Lagonda Platen Press

Lagonda Platen Press
Lagonda Platen Press

This article from the British Printer, 1945.  I find the Lagonda interesting because of the unusual design — buried under item 4 is the idea that these machines could be sat side-by-side to print colour work: four machines one each for red, yellow, blue and black.  Perhaps an idea that, while excellent, came just as full-colour letterpress printing was being taken less seriously. A most important development in automatic platen printing presses, embodying several new mechanical features, is shortly to be presented to the trade. The “Lagonda” the name of the new machine, is being manufactured by the Lagonda Company, the world-famous automobile makers at Staines, Middx. This, their very first entrance into the field of printing engineering, was prompted by the wish of the directors to maintain their greatly augmented wartime staff in full post-war employment. With this determination in view, the Lagonda Company secured the services of Mr. F. J. Clarke, the well-known printing engineer, whose first design for them resulted in the production of the new auto-platen. The “Lagonda” is undergoing very exhaustive tests and immediately following their successful completion, the machine will go into general production with a view to marketing them comparatively early next year. We give below full details of the construction, range and performance of the “Lagonda” —

  1. The Impression. A full-size crown folio forme, 15 in. x 10 in. can be printed without throwing any extra strain on the machine. A very strong semi-steel platen and specially reinforced ribbed main casting. Micrometer adjustment of the impression is provided. The check action of the platen is controlled by electric solenoid and push-button by the operator. There are no levers to fiddle with. The type bed and platen are ground finish.
  2. Inking Mechanism. Every detail of the inking mechanism from ink duct to the forme roller has received very careful and scientific design. Double reciprocation for perfect milling of the ink is introduced so that the ink on the rollers is never in a stationary state. The ink drum carrying the supply to the forme rollers is not large enough in diameter to carry surplus unused portion, therefore virgin ink is always available. Runners on the ends of the forme rollers are V-shaped to prevent skidding over the forme, and the circumference of the forme rollers will carry sufficient ink to roll a full-size forme. Ink checking device is incorporated. All rollers on machine are covered with a dust cover which can be pushed back for cleaning.

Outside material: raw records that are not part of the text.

First-principles data

As measured, Fe (Im-3m) has a saturation moment per atom of 2.22 μB (ground state). When bcc Fe is calculated with DFT (PBE), the magnetic moment per atom is 2.2 μB per atom.

We ran r2SCAN+rVV10 on trigonal MnNbI₆ [P-31m, trigonal] and found that its magnetic moment per atom is 0.5 μB per atom.

When cubic La₂RuMnO₆ [Fm-3m, cubic] is calculated with PBE+U, the magnetic moment per atom is 0.5 μB per atom.

When orthorhombic Mn₃PdNi₄ [Cmmm, orthorhombic] is calculated with DFT-LDA, the magnetic moment per atom is 1.6 μB per atom.

When trigonal CaCdFe₅Zn₅ [P3m1, trigonal] is calculated with WC, the magnetic moment per atom is 0.9 μB per atom.

We ran DFT (PBE) on rhombohedral Ta₃Co₈Al [R3m, rhombohedral] (pressurized to 15 GPa) and found that its magnetic moment per atom is 0.2 μB per atom.

When triclinic TiVP₄O₁₄ [P1, triclinic] (ε_biax = -1% in the (001) plane) is calculated with DFT (PBE), the magnetic moment per atom is 0.1 μB per atom.

We ran DFT (PBEsol) on tetragonal SrCoNO₂ [P4/mmm, tetragonal] (uniaxial strain ε = +1.6% along [110]) and found that its magnetic moment per atom is 0.1 μB per atom.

Computed values

PET-OMAD-S (machine-learned potential) predicts that LaCu6As2 in P4/mmm has a C44 of 37.71 GPa, a VRH Poisson's ratio of 0.355, a longitudinal sound velocity v_l (polycrystalline) of 4.225 km/s, a polycrystalline transverse sound velocity of 2.001 km/s and a Debye temperature from elastic constants of 270.8 K.
PET-OMat-S (machine-learned potential) gives Sc4RuIr in I422 (at 4 GPa) a C44 of 16.48 GPa, a VRH Poisson's ratio of 0.381, a longitudinal sound velocity v_l (polycrystalline) of 4.724 km/s, a polycrystalline transverse sound velocity of 2.074 km/s and a Debye temperature from elastic constants of 259.5 K.
EAM (force field) predicts that Au5W in P-62m, hexagonal has a C44 of 22.45 GPa, a VRH Poisson's ratio of 0.415, a longitudinal sound velocity v_l (polycrystalline) of 3.281 km/s, a polycrystalline transverse sound velocity of 1.249 km/s and a Debye temperature from elastic constants of 163.0 K.
PET-OMat-S (machine-learned potential) gives SnCsSbBr6 in P312, trigonal a C44 of 3.64 GPa, a VRH Poisson's ratio of 0.356, a longitudinal sound velocity v_l (polycrystalline) of 1.914 km/s, a polycrystalline transverse sound velocity of 0.904 km/s and a Debye temperature from elastic constants of 85.01 K.
DFT-PBEsol gives CdAuLaCa in F-43m, cubic a C44 of 25.41 GPa, a VRH Poisson's ratio of 0.334, a longitudinal sound velocity v_l (polycrystalline) of 3.306 km/s, a polycrystalline transverse sound velocity of 1.651 km/s and a Debye temperature from elastic constants of 186.4 K.
SevenNet-0 (machine-learned potential) predicts that YCaPTe in R3m, rhombohedral has a C44 of 31.59 GPa, a VRH Poisson's ratio of 0.273, a longitudinal sound velocity v_l (polycrystalline) of 4.609 km/s, a polycrystalline transverse sound velocity of 2.575 km/s and a Debye temperature from elastic constants of 282.5 K.
PET-OMat-S (machine-learned potential) gives Pb7Ir2Ca in I4/mmm, tetragonal (constrained to the CaIr2In7 lattice) a C44 of 23.43 GPa, a VRH Poisson's ratio of 0.402, a longitudinal sound velocity v_l (polycrystalline) of 3.280 km/s, a polycrystalline transverse sound velocity of 1.328 km/s and a Debye temperature from elastic constants of 156.2 K.
PET-MAD-S 1.6 (machine-learned potential) gives GaAl2B2P5 in R3m a C44 of 60.48 GPa, a VRH Poisson's ratio of 0.229, an empirical-model Hv of 10.36 GPa, a longitudinal sound velocity v_l (polycrystalline) of 8.103 km/s, a polycrystalline transverse sound velocity of 4.806 km/s and a Debye temperature from elastic constants of 619.0 K.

  3. Feed and Delivery. This is entirely a new idea embodying a straight fine feed and delivery, both driven by one common member taking a sheet from the pile on the left side of the platen and delivering it on to the moving lays on the platen and after impression has taken place, the sheet is delivered by grippers from the forme to delivery table, at the right side of the platen. The main idea of this is to make one machine a unit of a multi-colour machine, several of which can be coupled up and operated by a master switch, four or more colours can then be printed at one loading. Many of the medium-size printers have felt the need for a two-colour machine of small size. The Lagonda auto-platen will give him the same result, and he can still use his two machines as separate units when desired. There are no cumbersome parts in front of the platen, the operator can get over his platen for make-ready.
  4. Main Drive. The machine is driven by electric motor and V belt, and provided with three speeds (standard equipment) or (variable speed control extra), the belts are moved by simple arrangement from larger to smaller V pulleys, all attached to the machine. Push buttons are used for operating the clutch and brake, these are conveniently placed both in front and back of machine on a control panel.

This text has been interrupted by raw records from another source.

Computed values

We ran PBEsol on cubic AlPb2TaO6 [Fm-3m] (lattice fixed to that of ScPb2TaO6) and found that its computed VBM–CBM gap is 2.63 eV.
As measured, Zr (P63/mmc) has a = 3.22, c = 5.12 Å (hcp, 298 K) and a density of 6.506 g/cm³ (hexagonal, 293 K). We ran PBEsol on hcp Zr and found that its lattice parameter along the a axis is 3.184 Å, its c lattice constant is 5.123 Å, its density ρ is 6.737 g/cc and its mean nearest-neighbour (NN) spacing is 3.153 Å.
We ran HSE03 on rhombohedral Al5NP2As2 [R3m] (lattice fixed to that of Ga5NP2As2) and found that its computed lowest direct band-gap energy E_dir is 0.558 eV.
When tetragonal Cd2SnMgO4 [P4mm] (pressure: 2.5 GPa) is calculated with PBE, the lattice parameter along the a axis is 3.966 Å, the c lattice constant is 7.307 Å, the density ρ is 6.239 g/cc, the mean nearest-neighbour (NN) spacing is 2.137 Å, the smallest first-neighbour distance of cadmium is 2.280 Å and the longest Cd bond length in the first coordination shell is 2.299 Å.
As measured, LiBr (Fm-3m) at ambient pressure has a melting point of 823 K (evaluated literature value). When B1 LiBr (pressure: 1.5 GPa) is calculated with r2SCAN, the melting point is 1061 K.
When trigonal Mg3SeTe2 [P3m1] is calculated with GW (G0W0@PBE), the computed lowest direct band-gap energy E_dir is 3.007 eV.
When rhombohedral Y2Sc2AlN5 [R3m] is calculated with PET-OMAD-S (machine-learned potential) (remark: without LO-TO splitting), the highest-frequency Γ mode without LO–TO splitting is 648 cm-1.
When orthorhombic Y3Sc4GaN8 [Pmmm] is calculated with HSE06+D3(BJ)-ATM, the computed lowest direct band-gap energy E_dir is 1.145 eV.
When hexagonal Ta6VSiC4 [P-6m2] is calculated with PET-OMat-S (machine-learned potential), the C44 is 82.55 GPa, the ν (Hill average) is 0.327, the polycrystalline longitudinal sound velocity is 5.338 km s⁻¹, the S-wave velocity of the polycrystalline material is 2.709 km s⁻¹ and the elastic Debye temperature θ_D is 383.2 K.
When cubic BaTiO3 ([001]–[110] shear strain: +1.12%) is calculated with PET-MAD-S 1.6 (machine-learned potential), the E_strain is 0.652 meV atom⁻¹ and the shearing stress is 1.436 GPa.
We ran PBEsol on tetragonal TiS2 [I-42d] (pressure: 1.5 GPa) (remark: doubtful) and found that its m_h* (harmonic average over directions) is 1.834 m₀.
We ran r2SCAN on ZnCdSe2 [P3m1] and found that its m_h* (harmonic average over directions) is 0.302 m₀.
We ran HSEsol on rhombohedral Cd3MgS3Se [R3m] and found that its computed VBM–CBM gap is 2.37 eV.
When a sheet of SnO (+1% biaxial strain in its plane) is calculated with PET-OMAD-S (machine-learned potential) (remark: doubtful: it relaxed to a cell whose proportions differ from the given one's by over 8%; without LO-TO splitting), the highest-frequency Γ mode without LO–TO splitting is 564 cm-1.
We ran PBEsol on tetragonal Si3C2Ge [I-4m2] (-4.5% (001) biaxial strain, out-of-plane dimension fixed) (remark: doubtful) and found that its E_strain is 63.65 meV atom⁻¹.
When tetragonal ZrMoS8 [P422] is calculated with SevenNet-l3i5 (machine-learned potential), the min. optical phonon freq. at Γ (imag. as negative) is 76.73 cm-1.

  5. Capacity of Work. From a visiting card to crown folio size, in thickness of stock varying from 7-lb. bank paper to 12-sheet board. Small formes of cutting and creasing can be done and a special steel plate provided to be secured to the platen surface. Spraying the printed sheet to prevent set-off can be supplied with each machine at small extra cost.

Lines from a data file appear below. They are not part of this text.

First-principles data

According to DFT-r2SCAN, Ca2ScSbO6 (R3, no. 146) has a dh of 15.2 pC/N, a minimum principal piezoelectric strain coefficient for a field along the polar axis of -7.4 pC/N, a highest piezoelectric charge constant in shear of 28.1 pC/N and a maximum thickness-shear electromechanical coupling coefficient k² of 17.2 %.

According to DFT-r2SCAN, KHoTi2O6 (Pmc21, no. 26) has a dh of 18.7 pC/N, a minimum principal piezoelectric strain coefficient for a field along the polar axis of -4.7 pC/N, a highest piezoelectric charge constant in shear of 70.7 pC/N and a maximum thickness-shear electromechanical coupling coefficient k² of 36.8 %.

According to DFT-r2SCAN, Ba3O2(O2) (Imm2, no. 44) has a dh of 4.9 pC/N, a minimum principal piezoelectric strain coefficient for a field along the polar axis of -3.7 pC/N, a highest piezoelectric charge constant in shear of 11.4 pC/N and a maximum thickness-shear electromechanical coupling coefficient k² of 3.1 %.

At the DFT-r2SCAN level, B2O3 (Fdd2, no. 43) shows a dh of 3.9 pC/N, a minimum principal piezoelectric strain coefficient for a field along the polar axis of -2.2 pC/N and a highest piezoelectric charge constant in shear of 5.6 pC/N.

According to DFT-r2SCAN, Na2SiS3 (Cmc21, no. 36) has a dh of 1.8 pC/N, a minimum principal piezoelectric strain coefficient for a field along the polar axis of -3.1 pC/N, a highest piezoelectric charge constant in shear of 7.6 pC/N and a maximum thickness-shear electromechanical coupling coefficient k² of 2.0 %.

According to r²SCAN+rVV10, Ag2MgI4 (I-42m, no. 121) has a dh of 0.0 pC/N, a highest piezoelectric charge constant in shear of 32.2 pC/N and a maximum thickness-shear electromechanical coupling coefficient k² of 10.2 %.

According to DFT-r2SCAN, Li2CaGeO4 (Pmn21) has a dh of 2.4 pC/N, a minimum principal piezoelectric strain coefficient for a field along the polar axis of -10.1 pC/N, a highest piezoelectric charge constant in shear of 35.3 pC/N and a maximum thickness-shear electromechanical coupling coefficient k² of 18.2 %.

According to r²SCAN+rVV10, Zn2(NH2)F3 (C2) has a dh of 12.2 pC/N, a minimum principal piezoelectric strain coefficient for a field along the polar axis of -8.6 pC/N, a highest piezoelectric charge constant in shear of 29.5 pC/N and a maximum thickness-shear electromechanical coupling coefficient k² of 16.4 %.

  6. Equipment. A full set of spanners and screwdrivers. Two chases, one full size and one card chase.  One set of clothed rollers and one set of stocks. Two sets of rubber suckers for use with thick card.
  7. Simple Operation. The aim has been to provide a first-class machine to run at very high speed of 5,500 prints per hour without vibration and with simplicity of operation. Any printer can operate this machine after a few minutes’ instruction. Service depots will be established in every district.

The incursion of the Lagonda Company into the field of printing engineering is not going to stop at the introduction of the auto-platen. We are informed that they have several projects in view, and from the long conversation we had with Mr. Clarke and two of his associates, much of it we regret “off the record” at this early stage — we gather that the company will be springing one or two more surprises on the printing industry before very long. The sole distributors of the “Lagonda” for this country and overseas are The Victory Kiddel: Printing Machine Co., Ltd., Clifford’s Inn, Fleet Street, London, E.C.4.